Check every line of the material below for the string "computed", and return the ones that have it.

## Dataset records
# # # # # # #

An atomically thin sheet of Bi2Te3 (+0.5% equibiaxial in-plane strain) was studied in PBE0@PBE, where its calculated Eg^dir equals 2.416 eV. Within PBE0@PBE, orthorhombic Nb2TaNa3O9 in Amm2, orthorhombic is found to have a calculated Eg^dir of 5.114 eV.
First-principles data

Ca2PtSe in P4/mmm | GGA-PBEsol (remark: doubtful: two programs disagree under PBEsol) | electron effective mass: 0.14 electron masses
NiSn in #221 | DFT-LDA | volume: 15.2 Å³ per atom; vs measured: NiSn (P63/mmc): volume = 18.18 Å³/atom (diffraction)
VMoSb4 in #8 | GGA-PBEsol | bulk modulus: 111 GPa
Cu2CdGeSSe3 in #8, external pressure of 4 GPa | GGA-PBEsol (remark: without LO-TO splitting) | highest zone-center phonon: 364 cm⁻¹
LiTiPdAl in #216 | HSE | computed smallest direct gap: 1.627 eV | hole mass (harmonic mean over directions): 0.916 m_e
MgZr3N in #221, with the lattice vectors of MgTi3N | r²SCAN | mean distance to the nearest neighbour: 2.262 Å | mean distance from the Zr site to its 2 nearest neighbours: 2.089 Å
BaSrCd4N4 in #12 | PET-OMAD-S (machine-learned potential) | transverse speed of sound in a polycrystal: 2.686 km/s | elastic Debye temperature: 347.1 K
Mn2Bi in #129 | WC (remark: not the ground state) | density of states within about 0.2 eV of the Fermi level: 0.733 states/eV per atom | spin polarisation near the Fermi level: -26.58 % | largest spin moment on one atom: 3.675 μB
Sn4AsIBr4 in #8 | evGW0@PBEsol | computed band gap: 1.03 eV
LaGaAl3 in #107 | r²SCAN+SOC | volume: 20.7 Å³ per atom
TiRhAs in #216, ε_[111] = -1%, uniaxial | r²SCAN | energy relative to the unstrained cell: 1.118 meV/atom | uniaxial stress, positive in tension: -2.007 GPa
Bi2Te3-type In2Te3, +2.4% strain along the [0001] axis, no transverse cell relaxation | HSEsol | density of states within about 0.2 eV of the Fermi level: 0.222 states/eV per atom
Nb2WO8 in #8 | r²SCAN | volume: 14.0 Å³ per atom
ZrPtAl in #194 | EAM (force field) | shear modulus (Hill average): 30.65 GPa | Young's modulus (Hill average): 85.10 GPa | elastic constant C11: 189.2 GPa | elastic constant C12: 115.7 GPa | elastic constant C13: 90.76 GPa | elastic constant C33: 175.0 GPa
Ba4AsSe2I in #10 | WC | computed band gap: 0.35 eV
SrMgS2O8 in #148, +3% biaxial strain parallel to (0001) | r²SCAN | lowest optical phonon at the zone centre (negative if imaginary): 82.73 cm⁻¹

# # # # # # #

## Result of this exercise
LiTiPdAl in #216 | HSE | computed smallest direct gap: 1.627 eV | hole mass (harmonic mean over directions): 0.916 m_e
Sn4AsIBr4 in #8 | evGW0@PBEsol | computed band gap: 1.03 eV
Ba4AsSe2I in #10 | WC | computed band gap: 0.35 eV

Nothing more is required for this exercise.